One of the reasons why 2021 will be better than 2020 is that The French Dispatch will be released (on October 22nd, to be precise). For the non-fans, The French Dispatch is the latest effort of Wes Anderson, one of the most appreciated directors around. If you haven’t seen any of his movies, you have to grab Moonrise Kindom or The Aquatic Life of Steve Zissou, and then you can finish the article.

The French Dispatch – Official Trailer

Like many others, I believe one of the reasons I love his movies is his incredible use of photography and color palettes, which can build fairytale plots.

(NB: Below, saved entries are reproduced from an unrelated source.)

WAg2Cu (P4/mmm, No. 123)
functional: PET-OMat-S (machine-learned potential)
average volume per atom: 15.6 Å³/atom

Tl2SnCd2Te4 (C2/m, No. 12)
functional: PET-OMAD-S (machine-learned potential)
average volume per atom: 31.7 Å³/atom

NiAu4Ag (P4/mmm, No. 123)
functional: r2SCAN
average volume per atom: 16.3 Å³/atom

MgS2 (Pnnm)
functional: HSE06
average volume per atom: 19.3 Å³/atom

Y3GaSe2 (Immm, No. 71), +1% biaxial strain in the (001) plane
functional: HSE06
average volume per atom: 24.8 Å³/atom

Rb2AsAgCl6 (Fm-3m, No. 225)
functional: r2SCAN
average volume per atom: 27.4 Å³/atom

SrRhGe3 (I4mm, No. 107)
functional: HSE06
average volume per atom: 20.0 Å³/atom

Rb2SnAs2 (Ibam, No. 72)
functional: r2SCAN
average volume per atom: 36.9 Å³/atom
experiment: volume = 36.15 Å³/atom (diffraction)

In4BAs2PSb2 (Cm, No. 8), -0.8% biaxial strain in the (001) plane
functional: MACE-MPA-0 (machine-learned potential)
average volume per atom: 27.6 Å³/atom

BaPbTi2O6 (Pmm2)
functional: PBEsol
average volume per atom: 12.6 Å³/atom

MgC2 (P42/mnm, No. 136), -0.5% biaxial strain in the (001) plane
functional: LDA
average volume per atom: 12.1 Å³/atom

TaMoN2 (Pmma, No. 51)
functional: r2SCAN
average volume per atom: 10.4 Å³/atom

TiPdAu (I4mm, No. 107), -1.5% biaxial strain in the (110) plane
functional: PET-OMAD-S (machine-learned potential)
average volume per atom: 15.3 Å³/atom

AgInSeTe (Cc)
functional: LDA
average volume per atom: 28.8 Å³/atom

Al4AsSb3 (P-4m2, No. 115), +2% uniaxial strain along [100]
functional: LDA
average volume per atom: 27.3 Å³/atom

CsHF2 (R-3m, No. 166)
functional: SevenNet-l3i5 (machine-learned potential)
average volume per atom: 23.3 Å³/atom

SbSeCl (R3m, No. 160)
functional: r2SCAN+D3(BJ)
average volume per atom: 28.3 Å³/atom

CeAg2Ga (Fm-3m, No. 225)
functional: PBEsol+D3
average volume per atom: 19.7 Å³/atom

open-framework Si (Si24) (Cmcm, No. 63), +1.6% uniaxial strain along [010]
functional: HSE06
average volume per atom: 21.8 Å³/atom
experiment: unstrained Si (Fd-3m): volume = 20.02 Å³/atom (300 K, diffraction)

SrCaMg4Si2Sn2 (Amm2, No. 38)
functional: HSE06
average volume per atom: 24.7 Å³/atom

Ag2Sb2O7 (C2/m, No. 12)
functional: N12
remark: doubtful: it relaxed to a cell whose proportions differ from the given one's by over 8%
average volume per atom: 15.3 Å³/atom

In2BP3 (I-4m2, No. 119), -1.2% biaxial strain in the (001) plane
functional: PBEsol
average volume per atom: 19.8 Å³/atom

TiMo2Si2C5 (R3m)
functional: HSE06
average volume per atom: 11.6 Å³/atom

PbSi2CGe2 (Imm2)
functional: PET-MAD-S 1.6 (machine-learned potential)
average volume per atom: 21.1 Å³/atom

Y2Mn3NiGe4 (C222, No. 21)
functional: r2SCAN
remark: doubtful: the cell isn't fully relaxed
average volume per atom: 16.9 Å³/atom

Li3YSb2 (P-3m1, No. 164)
functional: PET-OMAD-S (machine-learned potential)
average volume per atom: 20.6 Å³/atom

CO2 (C2, No. 5), -2% biaxial strain in the (001) plane
functional: r2SCAN
average volume per atom: 8.9 Å³/atom
experiment: unstrained CO2 (Pa-3): volume = 14.82 Å³/atom (150 K, diffraction)

AuIn2 (I4/mcm)
functional: HSE06
average volume per atom: 22.3 Å³/atom
experiment: AuIn2 (Fm-3m): volume = 22.91 Å³/atom (diffraction)

VSi2C3 (P3m1, No. 156)
functional: LDA
average volume per atom: 10.5 Å³/atom

HfW2VC4 (I4/mmm)
functional: r2SCAN
average volume per atom: 10.5 Å³/atom

In2Si2O7 (C2/m, No. 12), -2.4% uniaxial strain along [010]
functional: PET-OMAD-S (machine-learned potential)
average volume per atom: 11.9 Å³/atom
experiment: unstrained In2Si2O7 (C2/m): volume = 11.89 Å³/atom (300 K, diffraction)

AuZn5 (P-62m)
functional: r2SCAN
average volume per atom: 14.5 Å³/atom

Wouldn’t it be great to be able to style your plots from R studio using those palettes? Thanks to Wes Anderson’s package, you can use these great palettes for your data plots when you use ggplot.

To install it and load it in your project, enter install.packages("wesanderson") and then library("wesanderson") on top of your project. After that, you can create a ggplot2 graph object, choose the Wes Anderson color scheme you want to use, create a palette object, add the graph object and the palette object, and behold your beautiful data.

Specifically, the wes_palette() function requires:

wes_palette(name, n, type = c("discrete", "continuous"))

  • name: Name of the desired palette. You can find here the list of the available ones.
  • Type: It can be “continuous” or “discrete”.
  • n: Number of colours desired, depending on your chart

So, let’s say that I defined heatmap my graph and the palette pal <- wes_palette(“Zissou1”, 100, type = “continuous”), to color it as I want, I just need to add the palette element, such as heatmap + scale_fill_gradientn(colours = pal).